Monday, May. 06, 1974

Male and Female

When a worker falls ill or is injured, many large employers pay disability benefits without a murmur. The pregnant employee, however, generally gets no money for time taken as maternity leave. In a potentially far-reaching decision, Federal Judge Robert Merhige has found General Electric Co. guilty of sex discrimination in denying such benefits to pregnant workers. Ruling on a suit filed in 1972 by GE women, the judge dismissed the company's argument that pregnancy is incurred "voluntarily." Said he: "This standard is not applied in informal sports injuries, most of which could also be avoided by appropriate preparation and circumspect precaution."

The company plans to appeal the verdict; the final outcome is expected to influence similar suits. Moreover, collective bargaining agreements made by other companies in the past two years contain disability-pay clauses contingent on the outcome of the GE decision. If it should favor women, group insurance rates for employers nationwide would be increased considerably.

Of all employers, who is the stingiest and the most exploitative of women? Surprisingly, a strong candidate is the professional woman who hires a maid to care for her household while she is out building a career. So concluded Doris B. McLaughlin, a labor expert at the University of Michigan, who surveyed domestics working for 50 professional women in Ann Arbor and found that the employers were apt to deny their household help benefits they themselves take for granted. Less than 5% of the employers provide paid holidays and a scant 11% grant paid sick leave. Regular, automatic raises are given by only 17% of the employers and only 53% of the professional women paid into the social security fund.

Viewing the results, McLaughlin declared that the movement of one group of women up the economic ladder leads to the economic exploitation of another group. Says she of the professional women: "Probably their own freedom is so new that they do not yet think of themselves as employers--a role that until recently was thought to be almost exclusively reserved for men."

Few countries are as obsessed with machismo as Spain, where a married woman has virtually no property rights and cannot even open a checking account without her husband's permission.

In this climate of chauvinism, it is all the more unusual to find a successful bank devoted to, and run exclusively by women. Founded a year ago in Madrid, the Banco de la Mujer (the Woman's Bank) has already opened five provincial branches.

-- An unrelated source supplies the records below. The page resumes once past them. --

Estimates, from a fitted model

# ML-estimated band gap [eV]; ML-estimated high-frequency relative permittivity; ML-estimated bulk modulus [GPa]; ML-estimated CTE [10⁻⁶/K]
In2Te5O13 is 3.7, 4.53, 49.4, 14
Cu$_{2}$Zn$_{0.08}$Ni$_{0.92}$SnSe$_{4}$ is 1.1, 12.1, 60, 10
CaMg$_{0.84}$Be$_{1.16}$N$_{2}$ is 3.4, 4.50, 105, 10
NaI$_{0.94}$Cl$_{0.06}$O$_{4}$ is 3.7, 2.81, 25.3, 44
Be$_{0.9}$Cd$_{0.1}$F$_{2}$ is 9.2, 1.73, 28.3, 18
Na$_{2}$In$_{2}$SiSe$_{6}$ is 2.6, 5.0, 23.0, 14
BaO$_{7}$Pr$_{2}$Yb$_{2}$ is 3.9, 4.13, 121, 10
CsPrNiS$_{3}$ [Cmcm, #63] is 1.3, 5.3, 31.3, 20
Rb$_{0.9}$K$_{0.1}$CaAs is 1.5, 5.5, 25.8, 22
Cs4La3Si2As7 is 1.2, 7.2, 26.1, 19
Be3GaAs6Ge3Sb is 1.1, 11.4, 76, 6.4
K0.96Li0.04LaGeS4 [P21] is 3.4, 4.84, 25.3, 18
Rb$_{2}$SnI$_{1.1}$Br$_{4.9}$ is 2.2, 3.44, 12.1, 39
MnCaSeO [P6$_{3}$mc, #186] is 2.7, 4.73, 63, 11
Ca$_{3}$Sm$_{3}$Ag$_{3}$HgS$_{10}$ is 2.4, 6.3, 61, 13
Pt$_{2}$S$_{4}$MoSe$_{2}$ is 1.1, 11.1, 34.4, 15
KRb3S2 is 2.8, 3.03, 18.9, 30
AgSb(VS$_{3}$)$_{2}$ is 0.9, 11.7, 39.8, 16
Zn$_{2}$HfO$_{4}$ is 4.2, 3.80, 160, 7.6
In$_{0.1}$Ga$_{0.9}$As is 1.3, 11.1, 72, 6.4
Al0.1B0.53Ga0.37Au0.04As0.96 is 1.3, 10.7, 100, 5.7
RbBr$_{0.9}$I$_{0.1}$ is 6.5, 2.37, 13.8, 40
Na$_{2}$MnSnSe$_{4}$ is 1.8, 5.3, 28.0, 15
Sr$_{3}$Ga$_{3.92}$Au$_{0.08}$O$_{9}$ is 4.1, 3.09, 95, 7.7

monoclinic CoRb<sub>6</sub>S<sub>4</sub> in C2/c, No. 15 was studied in ML-r2SCAN+rVV10, where its average phonon wavenumber equals 121 cm⁻¹.
cubic ThSe in Fm-3m, No. 225 was studied in ML-r2SCAN+rVV10, where its average phonon wavenumber equals 121 cm⁻¹.
Within ML-r2SCAN, monoclinic K<sub>2</sub>Si<sub>6</sub>Bi<sub>8</sub>S<sub>2</sub>O<sub>31</sub> in Cc, No. 9 is found to have an average phonon wavenumber of 410 cm⁻¹.
Within ML-r2SCAN+rVV10, monoclinic BiPCl in C2/m, No. 12 is found to have an average phonon wavenumber of 171 cm⁻¹.
Within ML-r2SCAN, tetragonal Co<sub>2</sub>Zn<sub>2</sub>As<sub>5</sub> in I4/m, No. 87 is found to have an average phonon wavenumber of 171 cm⁻¹.
Within ML-r2SCAN, monoclinic AuAgMg<sub>2</sub>As<sub>2</sub> in Pm, No. 6 is found to have an average phonon wavenumber of 144 cm⁻¹.
Within ML-r2SCAN, orthorhombic SbOCl<sub>3</sub> in P2<sub>1</sub>2<sub>1</sub>2<sub>1</sub>, No. 19 is found to have an average phonon wavenumber of 225 cm⁻¹.
triclinic CsNS<sub>2</sub>O<sub>4</sub>F<sub>2</sub> in P1, No. 1 was studied in ML-r2SCAN, where its average phonon wavenumber equals 464 cm⁻¹.
Within ML-r2SCAN+rVV10, monoclinic Pb<sub>2</sub>Rb<sub>2</sub>Se<sub>3</sub> in P2<sub>1</sub>/c, No. 14 is found to have an average phonon wavenumber of 84 cm⁻¹.
orthorhombic InNiCsF<sub>6</sub> in Imma, No. 74 was studied in ML-r2SCAN+U, where its average phonon wavenumber equals 239 cm⁻¹.
Within ML-r2SCAN, AgMo2SeO8 in C2/c is found to have an average phonon wavenumber of 359 cm⁻¹.
NdCu3Fe4O12 in Im-3 was studied in ML-r2SCAN+U, where its average phonon wavenumber equals 362 cm⁻¹.
orthorhombic RhNbP in Pnma, No. 62 was studied in ML-r2SCAN, where its average phonon wavenumber equals 220 cm⁻¹.
monoclinic Na<sub>3</sub>LuH<sub>2</sub>P<sub>2</sub>O<sub>9</sub> in C2/m, No. 12 was studied in ML-r2SCAN, where its average phonon wavenumber equals 574 cm⁻¹.
Within ML-r2SCAN, orthorhombic Sn<sub>2</sub>CaSrLi<sub>4</sub>O<sub>8</sub> in Pbcm, No. 57 is found to have an average phonon wavenumber of 361 cm⁻¹.
Within ML-r2SCAN, monoclinic Ga<sub>2</sub>Sr<sub>2</sub>GeO<sub>7</sub> in P2<sub>1</sub>, No. 4 is found to have an average phonon wavenumber of 348 cm⁻¹.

While it boasts as clients almost every female professional group in Spain, the bankers are especially eager to reach what Director Piedad Garcia de la Rasilla, 28, calls "the ordinary woman." In a male-run bank, says De la Rasilla, "she tends to be treated like a child showing offa collection of marbles." To better educate women about finance, the bank supplements its regular services with counseling on conjugal property laws and investing in stocks.